If a line in the entries below holds the string "another", copy it.

┌─ Data in this exercise

Simulation summary

1. bare W(110) slab, surface W atom (bonded to 10 W, and to I of the adsorbate; level with the adsorbate-free surface's top heavy atom; one of 4 alike) beside reacted SiH2I2 (split into SiH2 (on W) and 2 × I (on W)), at a coverage of 0.88/nm²: r2SCAN ΔSCF on r2SCAN+rVV10 geometries (remark: its lab check passed, but had no case like this; other products may be lower) W 4f7/2 binding energy (referenced to the Fermi level, calibrated to one measured line) 31.19 eV, W 4f7/2 core-level shift with respect to the substrate line -0.20 eV, initial-state term of ΔE_B(W 4f7/2) relative to the substrate line -0.04 eV, relaxation contribution to the W 4f7/2 chemical shift with respect to the substrate peak -0.16 eV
Simulation summary

r2SCAN meta-GGA predicts that orthorhombic BaCaAuN [Cmcm, #63] has a valence-band separation Ev1 − Ev2 of 0.27 eV. r²SCAN+rVV10 gives triclinic CH8N4O4S [P-1, #2] a valence-band separation Ev1 − Ev2 of 0.01 eV.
| Formula | Space group | System | Functional | VBM depth below vacuum [eV] |
|---|---|---|---|---|
| GaIn2Sb3 (100) | I-4m2 | film thickness 4.6 Å | PBE | 4.8 |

formula & symmetry & system & method & result \\
\hline
ZrFeOs$_{2}$B$_{2}$ & Cmmm & - & MACE-MPA-0 (machine-learned potential) & θ$_{D}$ from the mean sound velocity 439.1 K \\
Ag$_{3}$AsO$_{4}$ & P$\bar{4}$3n & Mn substituting for Ag (MnAg), 1 out of 12 & DFT (PBEsol) & N(E) within ~0.4 eV of E$_{F}$ 0.078 states/eV per atom; spin polarization near E$_{F}$ 28.55 %; net magnetic moment of the simulation cell (spin only) 4.981 μ_B; maximum site-projected spin moment 4.098 μ_B \\
BeHg4Te5 & Cm & (010) surface, 8.9 Å film & DFT (PBEsol) & CBM depth below vacuum 4.12 eV \\
In$_{3}$P$_{2}$As & P6$_{3}$mc & (10$\bar{1}$0)-oriented surface, thickness t = 3.6 Å & mBEEF & ionization potential 5.52 eV \\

First-principles data

Crystal & Symmetry & Method & Result \\
\hline
Au5Ge & C2/m & r2SCAN & volume 18 Å³ per atom \\
N$_{5}$Sc$_{4}$Y & I4/m & PBEsol & elastic constant C44 153.3 GPa; Poisson's ratio (Hill average) 0.197; longitudinal speed of sound in a polycrystal 9.209 km/s; transverse speed of sound in a polycrystal 5.658 km/s; elastic Debye temperature 815.6 K \\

Computed values

(110)-oriented HgOsY2 surface in No. 225
functional: r2SCAN+rVV10
workfunction: 3.6 eV

(110)-oriented Pd4P surface in No. 65
functional: DFT (r2SCAN)
workfunction: 4.5 eV

TiW3 in Immm, (112) surface
functional: DFT (r2SCAN)
workfunction: 4.8 eV

(110)-oriented Sc3BBi surface in No. 221
functional: r2SCAN+rVV10
workfunction: 2.8 eV

(121)-oriented Pt3P2 surface in No. 56
functional: DFT (r2SCAN)
workfunction: 5.1 eV

(001)-oriented Zr3Sc2Te10 surface in No. 12
functional: DFT (PBE)
workfunction: 5.4 eV

(100)-oriented rock-salt thorium(IV) carbide surface
functional: DFT (r2SCAN)
workfunction: 2.9 eV

(101)-oriented MnWB surface in No. 62
functional: DFT (r2SCAN)
workfunction: 4.5 eV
- CrB3 in R-3m: r2SCAN average volume per atom 8 A^3/atom
- tetragonal V2Ag3Zn in P4/mmm, No. 123: PET-OMAD-S (machine-learned potential) (remark: not the ground state) stiffness matrix element C44 74.81 GPa, ν_VRH 0.386, isotropic aggregate VP 4.540 km/s, transverse sound velocity vt of the polycrystalline aggregate 1.955 km/s, Debye temperature from elastic constants 267.6 K
- hexagonal WFe5 in P-62m, No. 189, on the lattice of WNi5: PBEsol DOS within ~0.2 eV of EF 1.068 states/eV per atom, spin polarization near the Fermi level -4.12 %, largest local magnetic moment (spin contribution) 0.921 μB
- ilmenite-type NaMnCl3, +3% biaxial strain in the (11-20) plane, other dimensions held: r2SCAN theoretical band gap 3.5 eV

First-principles data

## gas-phase reaction NbOCl3 → NbCl3 + O
r2SCAN-D4//PBE0-D3(BJ) results
remark: not checked against measurements
298 K enthalpy of reaction: 747.9 kJ mol⁻¹

## gas-phase reaction SeH(NEtMe) → Se + HNEtMe
CCSD(T)//PBE0-D3(BJ) results
remark: not checked against measurements
molar enthalpy of reaction, Δ_rH_m, at 298 K: 123.3 kJ mol⁻¹

## gas-phase reaction cyclo[C(CH2CH3)(SiI3)CHCHCHCH] → cyclo[CHCHCHCHCI(CH2CH3)] + SiI2
PBE0-D3(BJ) results
remark: not checked against measurements
298 K enthalpy of reaction: 284.5 kJ mol⁻¹
reaction entropy at 298 K and 1 bar: 196 J/(mol K)

## gas-phase ligand exchange between IrF6 and Al(CH3)2Cl to form IrClF5 and Al(CH3)2F
ωB97M-V//ωB97X-D3(BJ) results
remark: not checked against measurements; strong spin-orbit coupling is left out
H(products) − H(reactants) at 298 K: -52.7 kJ mol⁻¹
Gibbs free energy of reaction at 100 °C and 1 bar: -59.6 kJ mol⁻¹
Gibbs free energy of reaction at 200 °C and 1 bar: -61.4 kJ mol⁻¹
Gibbs free energy of reaction at 300 °C and 1 bar: -63.3 kJ mol⁻¹
Gibbs free energy of reaction at 400 °C and 1 bar: -65.2 kJ mol⁻¹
crystal	symmetry	theory	largest atom-resolved magnetic moment [Bohr magnetons]	μ_0M_s [T]	magnitude of the spin polarization at the Fermi level [%]	energy by which FM order is favored over the best competing order [meV per magnetic atom]	experimental value
ThCr2Si2	I4/mmm	r2SCAN meta-GGA	3.01	0.00	0.00	-333	ordered moment = 1.2 μB (for Cr, give or take 0.15, at 1.5 K, by neutron diffraction, on a powder)
Ni3Mn2Si3	P21/m, #11	r2SCAN meta-GGA	3.18	0.74	11	27	-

compound	space group	system	functional	remark	result	experiment
Ir7V	Fm-3m, no. 225	neutral O interstitial, cell size N_atoms = 32	OFR2	-	density of states within about 0.4 eV of the Fermi level 0.743 states/eV per atom	-
Bi2CuY	P4/nmm, no. 129	-	LDA	doubtful	density of states within about 0.2 eV of the Fermi level 0.340 states/eV per atom	-
SrPtPdO6	P312	(11-20) surface, 5.2 Å film	GGA-PBEsol	-	electron affinity 6.05 eV	-
Ca2SnTe3	Immm	-	r2SCAN+rVV10+SOC	doubtful: it includes the strain energy of another functional's geometry	formation energy -1.34 eV per atom	-
LiCl	P6_3/mmc, no. 194	neutral H interstitial, cell size N_atoms = 48	GGA-PBEsol	doubtful	largest spin moment on one atom 0.304 μB	-
Ga3NiCa3	P-1, no. 2	Pd substituting for Ni, substitution level 1/4	LDA	-	density of states within about 0.4 eV of the Fermi level 0.664 states/eV per atom	-
CuEuSb	P6_3/mmc, no. 194	neutral antisite Sb on the Cu sublattice, cell size N_atoms = 24	HSE12	doubtful	density of states within about 0.4 eV of the Fermi level 0.120 states/eV per atom	-
ZnSrO2	Pna2_1, no. 33	-	HSE	-	calculated widest gap near the Fermi level 3.623 eV; calculated gap between filled and empty levels 3.623 eV	ZnSrO2 (Pnma): band gap 3.95 eV (nanostructure, optical absorption edge)
NiPd2CoFe4	I4/mmm, no. 139	-	WC	-	density of states within about 0.4 eV of the Fermi level 0.917 states/eV per atom; spin polarisation near the Fermi level -42.23 %; largest spin moment on one atom 2.753 μB	-
Al3InPd4La2	C222, no. 21	-	HSE	-	density of states within about 0.4 eV of the Fermi level 0.548 states/eV per atom	-
Al2Ru3Ta	P4/mmm, no. 123	-	PET-MAD-S 1.6 (machine-learned potential)	-	volume 14.2 Å³ per atom	-
β-FeSO4	-	Al substituting for Fe, substitution level 1/8	r2SCAN+rVV10	-	net spin moment of the cell 27 μB; largest spin moment on one atom 3.468 μB	-
SnCa2SiO6	C2/m, no. 12	-	WC	-	volume 10.9 Å³ per atom	-
Ir5Ru7	P3m1, no. 156	-	LDA	-	density of states within about 0.4 eV of the Fermi level 0.845 states/eV per atom	-
Ga3Co2RhZr3	-	(10-10)-cut slab, approximately 12 Å thick, indexed in the ordered unit cell, with Mn on the outermost Co sites	HSE	doubtful: the result may owe much to the strain of another method's geometry	work function 3.79 eV	-
CaO4Cl2	-	sheet	TM	-	electron affinity 2.72 eV	-
6R-TaS2	R3m, no. 160	Mn substituting for Ta (site 1 of 2), substitution level 1/8	HSE	-	density of states within about 0.4 eV of the Fermi level 0.296 states/eV per atom; largest spin moment on one atom 4.112 μB	-
Cr2CoTe4	C2/m, no. 12	-	r2SCAN+rVV10	-	density of states within about 0.2 eV of the Fermi level 0.318 states/eV per atom; spin polarisation near the Fermi level 23.44 %; largest spin moment on one atom 3.336 μB	-
Al6Cd4O12Te	I-43m, no. 217	-	r²SCAN	-	lattice constant a 8.976 Å	-
3C-SiC	F-43m	Mg substituting for Si, 1 in 27	GGA-PBEsol	-	net spin moment of the cell 2 μB; largest spin moment on one atom 0.184 μB	-
Zn2Cd2MgSe5	R3m, no. 160	-	HSE03	-	calculated band gap 1.67 eV	-
ZnAcPO	P4/nmm, no. 129	Si substituting for P, substitution level 1/8	GGA-PBEsol	-	substitution energy 1.73 eV	-
Ge3SiC	C2/m, no. 12	neutral antisite C on the Si sublattice, pure-element reservoirs, 30-atom supercell	r2SCAN+SOC	doubtful: it includes the strain energy of another functional's geometry	formation energy 0.81 eV	-
Bi2AgSe3Cl (010) surface	P2_1/m, no. 11	d_slab = 6.1 Å	HISS	-	calculated smallest direct gap 2.125 eV	-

{"compound": "Cs2NaInBr4 (cesium sodium indium bromide)", "space_group": "P2/m, #10", "method": "r²SCAN+rVV10", "average net Bader charge per Cs atom [e]": 0.82, "average net Bader charge per Na atom [e]": 0.89, "average net Bader charge per In atom [e]": 0.71, "average net Bader charge per Br atom [e]": -0.81}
Computed values

(010) 180° domain wall in orthorhombic Pca21 ZrO2, with the tetragonal pattern reversed and the polar layers shifted by half a cell, at +1% biaxial strain across the polar axis
functional: DFT-PBEsol
remark: not checked against measurements
polarization discontinuity across the wall, O retained in its cation tetrahedron: 101.5 μC cm⁻²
r2SCAN+rVV10 and r2SCAN predicts that Ag1 Al1 Si1 Te4 (No. 82) has a frequency ω of the strongest infrared-active mode of 306 cm-1, an intensity of the strongest infrared line of 528 km/mol, an infrared intensity sum of 1506 km/mol and a highest polar LO phonon frequency of 369 cm-1. r2SCAN predicts that CaMg(PO4)F (C2/c) (at 300 K) has a force from third-order IFCs as % of that from second-order IFCs at classical thermal displacements of 14, a percentage contribution of four-phonon processes to the scattering of heat-carrying phonons of 20 and a percent of lattice heat conduction due to interband phonon tunneling of 30.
Simulation summary

Within r2SCAN+rVV10, a (21-31) slab of MoPt2P7F24 (space group R3m, no. 160) is found to have a surface energy σ of 0.13 J/m^2.
K3Al12O4N10 (space group P-42m) was studied in r2SCAN+rVV10, where its shear modulus equals 22 GPa and its elastic modulus equals 51 GPa.
Within r2SCAN, the neutral Mg vacancy in AuCu3-type Pd3Mg is found to have a vacancy-induced change in total magnetic moment of 0.00 μ_B.
Ti16Ge8O47Se (space group P1, no. 1) (spin polarisation off) was studied in HSE06, where its formation energy equals -2.60 eV/atom.
Within r2SCAN, AlBe2Zn12Mg4CuTe20 (space group I-4, no. 82) is found to have a density of 5.10 g cm⁻³, a decomposition energy ΔE_d (compound minus competing phases) of 22 meV/atom and an atomization energy per atom of 2.74 eV/atom.
Within r2SCAN, Mg3B4 (space group P63/mmc, no. 194) is found to have a formation energy of -0.15 eV/atom.
Sc3Se4 (space group Cmmm) was studied in r2SCAN, where its bulk modulus B_0 equals 66 GPa.
Within r2SCAN, Pd8Sc8Lu8H (space group C2/m, no. 12) (spin polarisation off) is found to have an average volume per atom of 20.4 A^3/atom.
Cu2MgSiSe4 (space group I-42m) was studied in HSE06, where its calculated minimum vertical gap between the valence and conduction bands equals 2.05 eV.
Within the study of adsorption in HSE06 (starting from r2SCAN's structures), the (0001) surface of V2Ga2C (space group P63/mmc) is found to have an oxygen adsorption energy calculated with the HSE06 hybrid functional of -0.27 eV.
Within r2SCAN, K2Mg2(SO4)3 (sulfate of potash magnesia) (space group P213, no. 198) is found to have a shear modulus of 39 GPa and an elastic modulus of 96 GPa.
CuWO4 (space group Cmmm) was studied in r2SCAN+U, where its shear modulus equals 62 GPa and its elastic modulus equals 156 GPa.
AgBaC8 (space group P6mm, no. 183) was studied in r2SCAN+rVV10, where its formation energy equals -0.06 eV/atom.
Within HSE06+D3, AlTe (aluminium monotelluride) (space group P-6m2, no. 187) is found to have an average volume per atom of 29.4 A^3/atom.
Zr17N18 (space group R-3m, no. 166) was studied in r2SCAN, where its formation energy equals -1.86 eV/atom.
GaVO4 (space group R-3) was studied in HSE06, where its calculated minimum vertical gap between the valence and conduction bands equals 4.45 eV and its calculated SOC-corrected band gap equals 4.43 eV.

└─

— Solution to the problem —
Ca2SnTe3	Immm	-	r2SCAN+rVV10+SOC	doubtful: it includes the strain energy of another functional's geometry	formation energy -1.34 eV per atom	-
Ga3Co2RhZr3	-	(10-10)-cut slab, approximately 12 Å thick, indexed in the ordered unit cell, with Mn on the outermost Co sites	HSE	doubtful: the result may owe much to the strain of another method's geometry	work function 3.79 eV	-
Ge3SiC	C2/m, no. 12	neutral antisite C on the Si sublattice, pure-element reservoirs, 30-atom supercell	r2SCAN+SOC	doubtful: it includes the strain energy of another functional's geometry	formation energy 0.81 eV	-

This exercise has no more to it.